More than a year ago, Chicago Public Media, which includes WBEZ Chicago and the Chicago Sun-Times, committed to helping parents and city residents vote with confidence in the city’s first-ever school board elections. These were arguably the most important local races in Chicago and Cook County last fall. But heading into the campaign most voters didn’t know the school board races were on the ballot or anything about the candidates.
Our goal was simple: Give voters essential information on all 31 candidates and explain the issues to our audiences in an engaging and accessible way. But the process of how we did this was as important to us as the journalism we ended up making. We wanted to build a body of coverage with and for the communities we most wanted to serve – specifically, Chicago Public Schools parents.
Our centerpiece product was a School Board Voter Guide, created in partnership with Chalkbeat Chicago. To build it, we did exhaustive outreach and listening to CPS parents and parent groups about what information they wanted in a voter guide, and how they wanted it presented. With that information, we surveyed every candidate, asking 25 biographical questions and 18 policy questions sourced from CPS parents. We tracked down every candidate and devoted considerable reporting time to fact-checking the biographical information provided by candidates.
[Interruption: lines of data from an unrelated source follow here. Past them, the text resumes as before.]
Calculated properties

Calculations on the (110) surface of BaMg in P4/mmm (12.2 Å film) with rev-vdW-DF2 (remark: doubtful: it includes the strain energy of another functional's geometry) yield a specific surface energy of 0.51 J m-2.

With HISS, we obtain for the Ge_Si defect in CrB-type SiY (1 out of 16) a density of electronic states g(E) within roughly 0.4 eV on either side of the Fermi level of 0.396 states/eV per atom.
crystal & symmetry & case & method & volume per atom [Å3/atom] & expt. \\
\hline
Al2B2P3Sb & R3m, No. 160 & - & PET-OMAD-S (machine-learned potential) & 17.5 & - \\
diamond cubic Si & Fd-3m & - & rSCAN & 20.1 & volume = 20.02 Å³/atom (diffraction) \\
Cs2PbBrI3 & Immm, No. 71 & - & PBEsol & 49.3 & - \\
AgMg2GaO4 & I-42m & - & PBEsol & 12.6 & - \\
ZrSnPt3Se10 & P3m1 & at 3 GPa & GFN1-xTB (tight binding) & 19.3 & - \\
Y3InSc4Te4 & I4mm, No. 107 & - & PBEsol & 24.7 & - \\
L10 PtMn & - & - & r2SCAN+rVV10 & 14.6 & volume = 14.66 Å³/atom (diffraction) \\
CsKS2 & Imm2, No. 44 & - & LDA & 34.8 & - \\
Ti3NbC2N2 & P4mm & - & SCAN & 10.1 & - \\
AgCd2TlSe4 & I-42m, No. 121 & - & r2SCAN & 29.1 & - \\
Zr3ScCd4 & I4mm, No. 107 & - & PBEsol & 21.2 & - \\
SnGeSeTe & R3m, No. 160 & at 1.5 GPa & PET-OMat-S (machine-learned potential) & 27.1 & - \\
HfTaNi4Si4 & Cmmm & - & r2SCAN & 13.0 & - \\
IrPt2Al2 & C2/m & - & HSE06 & 15.0 & - \\
Ti2Co2Al & Immm, No. 71 & - & PET-OMat-S (machine-learned potential) & 13.8 & - \\
MgSnSe3 & R-3, No. 148 & - & MS-PBEl & 25.1 & - \\
TiTaW2 & F-43m & - & BEEF-vdW & 16.6 & - \\
La2SSeH2 & P-3m1, No. 164 & - & PET-OMAD-S (machine-learned potential) & 18.2 & - \\
ZnHfF6 & R-3, No. 148 & - & optB88-vdW & 13.4 & - \\
HfZrIr2As2 & P-4m2, No. 115 & - & PBEsol & 18.7 & - \\
In5AlAs3Bi3 & P3m1, No. 156 & -2% uniaxial strain along [11-20] & r2SCAN & 32.0 & - \\
Hf2S & P63/mmc & +0.75% biaxial strain in the (0001) plane & rSCAN & 19.5 & - \\
BAl2As3 & P3m1, No. 156 & - & PBEsol & 19.8 & - \\
SnPbGe2Te6 & P312, No. 149 & +0.5% biaxial strain in the (0001) plane & rVV10 & 33.9 & - \\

There was nothing else like this in Chicago. And voters loved it. We also created a Spanish version — a top priority considering nearly half the Chicago Public Schools’ student population is Latino.
But this was not simply a digital tool. In addition to creating a modified print edition of the guide for subscribers, we printed 11,000 free paper copies of the guide in English and Spanish. Dozens of WBEZ and Sun-Times staffers hand-distributed them at more than 100 locations across the city — at candidate forums, libraries, street festivals, with community organizations. The focus: getting the guide into neighborhoods that are traditionally underserved by Chicago media and where most children attend public school.
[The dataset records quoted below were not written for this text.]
Crystal  Symmetry  Case  Method  Remark  Result  experiment
GeSi₇  R3, rhombohedral  -  DFT-PBE  -  N(E) within ~0.4 eV of EF 0.119 states/eV per atom  -
Al₂CuCo  P4/mmm, tetragonal  -  DFT-PBEsol  -  incompressibility 158 GPa  -
Hf3WAl2C2  P3m1  B substituting for C (next to 3 Hf and 3 W), 1 in 8  DFT-PBE  -  N(E) within ~0.4 eV of EF 0.348 states/eV per atom  -
face-centered cubic platinum  -  neutral interstitial hydrogen atom (Hᵢ), 27-atom cell, μi = μi(pure element)  MS2  doubtful: it includes the strain energy of another functional's geometry  energy of formation 0.7 eV  -
antifluorite K2Se  Fm-3m  neutral Cu interstitial, 24-atom cell, Se-rich  PET-MAD-S 1.6+D3(BJ) (machine-learned potential)  -  energy of formation 2.3 eV  -
rutile hafnia  -  (001) slab, 6.4 Å thick film  HSEsol  -  calculated band-gap energy 5.7 eV  bulk HfO2 (phase not stated): band gap = 5.8 eV (approximate)
InGaPAs  P3m1  (11-20) surface, 6.2 Å film  HSE06@PBE  -  CBM depth below vacuum 4.1 eV  -
Al₃InN₄  Cm, monoclinic  (010) slab, 8.0 Å thick film  PET-OMAD-S (machine-learned potential)  -  E_surf 1.9 J/m²  -
phosphorus (P)  -  zinc at a substitutional site (Zn_P) in a sheet, 1 of 32 replaced  DFT-PBEsol  -  workfunction 5.6 eV  -
Hg₄Pt  Im3̄m, cubic  neutral interstitial hydrogen atom (Hᵢ), supercell of 25 atoms, under mercury-rich conditions  TPSS  doubtful: it includes the strain energy of another functional's geometry  energy of formation 0.8 eV  -
cesium triiodide (CsI₃)  Pnma, orthorhombic  (001) slab, 15.1 Å thick film  DFT (r2SCAN)  -  calculated band-gap energy 2.2 eV  bulk CsI3 (Pnma): band gap = 1.79 eV (single crystal)
W3Mo  Cmmm  (010) surface, 6.7 Å film  DFT-PBE  -  N(E) within ~0.2 eV of EF 0.864 states/eV per atom  -
diamond (carbon)  -  (111) slab, film thickness: 16.5 Å, termination: H  HSE06@PBE  -  calculated band-gap energy 3.3 eV  bulk C (diamond, Fd-3m): band gap = 5.6 eV (300 K)
SRO (SrRuO₃)  Imma, orthorhombic  fluorine-on-oxygen substitution (F_O) (5-fold site), 1 of 18 replaced  DFT (r2SCAN)  -  N(E) within ~0.4 eV of EF 0.303 states/eV per atom; spin polarization ratio near the Fermi energy -85.18 %; net spin magnetic moment per cell 11 μ_B; largest atomic spin magnetic moment 1.109 μ_B  -
Al3Ta3N8  Pm  neutral Al vacancy (site 3 of 3), 42-atom cell  DFT-PBE  -  net spin magnetic moment per cell 3 μ_B; largest atomic spin magnetic moment 0.483 μ_B  -
W₄SeS₇  -  neutral sulfur vacancy (V_S) (site 1 of 3) in a sheet, 36-atom host supercell  DFT (r2SCAN)  -  calculated largest energy gap near the Fermi level 1.347 eV; calculated gap between the highest occupied and lowest unoccupied levels 1.347 eV  -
First-principles data

compound	symmetry	system	functional	remark	result	experiment
V$_{3}$CuO$_{8}$	C2/m	-0.5% biaxial strain in the (010) plane	r2SCAN	-	maximum spin magnetic moment on a single atom 0.836 Bohr magnetons; avg. in-plane stress (+ = tension) 0.097 GPa; density of electronic states g(E) within roughly 0.4 eV on either side of the Fermi level 0.211 states/eV per atom; spin polarization near the Fermi level 13.90 %	-
Mg2VO3	Immm	-	HSE06	-	maximum spin magnetic moment on a single atom 2.583 Bohr magnetons	-
Mn$_{2}$CaO$_{3}$	Immm	-	PBEsol	-	maximum spin magnetic moment on a single atom 4.373 Bohr magnetons	-
Cs2PuCl6	P-3m1	-	PBEsol	-	maximum spin magnetic moment on a single atom 3.954 Bohr magnetons	-
RuTiSrBaO$_{6}$	F$\bar{4}$3m	+4.5% uniaxial strain along [111], other dimensions held	HSE06	-	maximum spin magnetic moment on a single atom 1.491 Bohr magnetons	-
holmium polonide	I4/mmm	+3% biaxial strain in the (001) plane, other dimensions held	HSE03	doubtful: the cells may be in different spin or electronic states, so their differences needn't come from the stated change	maximum spin magnetic moment on a single atom 3.043 Bohr magnetons	-
Ce$_{2}$CaO$_{4}$	Fd$\bar{3}$m	-	HSE06	-	maximum spin magnetic moment on a single atom 0.972 Bohr magnetons	-
CdMn2SSe2	Imm2	-	HSE06	not the ground state	maximum spin magnetic moment on a single atom 4.521 Bohr magnetons	-
defect chalcopyrite manganese gallium selenide	-	+1% uniaxial strain along [001]	WC	-	maximum spin magnetic moment on a single atom 4.190 Bohr magnetons	unstrained MnGa2Se4 (I-4): ordered moment 4.8 μB (for Mn, neutron powder diffraction at 4.2 and 3 K)
NiNa2Mn2O6	R3	on the lattice of NiAg2Mn2O6	TM	-	maximum spin magnetic moment on a single atom 2.730 Bohr magnetons	-
hematite (iron(III) oxide)	-	at 5 GPa	HSE06	doubtful: the result may owe much to the strain of another method's geometry	maximum spin magnetic moment on a single atom 1.000 Bohr magnetons	Fe2O3 (hematite, R-3c) at ambient pressure: ordered moment 4.9 μB (for Fe, bulk)
manganese molybdate	C2/c	-	HISS	not the ground state	maximum spin magnetic moment on a single atom 4.357 Bohr magnetons	-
DFT results

compound, system, functional, remark, result
Al_6 cluster on the clean TiN(100) surface, "most stable cluster geometry obtained, surface reaction not included", RPBE, "the same calculation in r2SCAN+rVV10 missed its lab check; a larger cell may hold a lower, longer shape", "reaction energy for cluster(N) → cluster(N−1) + isolated adatom, all adsorbed 0.87 eV"
Cu_5 adsorbed on Si(100)-(2×1) with every dimer terminated as OH–Si–Si–H and all OH ends on the same side of the row, "most stable cluster geometry obtained, surface reaction not included", rev-vdW-DF2, the same calculation in r2SCAN+rVV10 missed its lab check; an atom lies within the surface; may include a change of the surface itself; includes the cost of raising sunken adatoms to the surface; rests on an intact structure that is metastable against reacting with the surface, "reaction energy for cluster(N) → cluster(N−1) + isolated adatom, all adsorbed 0.74 eV"
"a 5-atom Pt cluster on bare cubic TaN(100), distorted", "lowest form found, unreacted with the surface", RPBE, "the same calculation in r2SCAN+rVV10 missed its lab check; rests on an intact structure that is metastable against reacting with the surface; a soft, vacancy-free slab, unlike the real crystal", "reaction energy for cluster(N) → cluster(N−1) + isolated adatom, all adsorbed 0.77 eV; fragmentation energy into adsorbed clusters of 3 and 2 atoms 1.08 eV"
"a 6-atom W cluster on a free monolayer of MoS2, with one top S in 16 missing", "lowest form found, unreacted with the surface", r2SCAN+rVV10, this method missed its lab check; each separated part has a vacancy of its own; rests on an intact structure that is metastable against reacting with the surface; the program warned about an electronic state, "reaction energy for cluster(N) → cluster(N−1) + isolated adatom, all adsorbed 0.84 eV; fragmentation energy into adsorbed clusters of 4 and 2 atoms 2.05 eV; fragmentation energy into adsorbed clusters of 3 and 3 atoms 2.61 eV"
Computed values

the Mo monomer on Co(0001) with a quarter of the first-layer atoms replaced by Sb was studied in r2SCAN+rVV10 (remark: not checked against measurements; the adatom is metastable, as it's lower once it enters or rearranges the surface; the added element's arrangement is assumed), where its hopping diffusion barrier in the easiest direction equals 0.603 eV and its barrier for exchange with a surface atom equals 0.718 eV.
Within GGA-PBEsol, a single Ag adatom on W(110) (remark: the same calculation in r2SCAN+rVV10 missed its lab check on barriers) is found to have a hopping diffusion barrier in the easiest direction of 0.220 eV.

Inspired by input from CPS parents, the team also set itself apart from all other Chicago news outlets with our campaign contribution tracker. The tracker allowed voters to watch, in real time, as candidate donations grew. It also generated leads for our reporters that bloomed into agenda-setting stories. Our team also helped Chicagoans cast a smart vote by offering race profiles in each of the 10 voting districts and by data reporting that provided critical context that couldn’t be found anywhere else.
Chicago’s first elected board of education is already charting a different course than the previous board, which was appointed by the mayor. Chicago Public Media wanted to make sure Chicago parents and voters had a say in how we covered these critical races, so that they could also have a say in that new direction.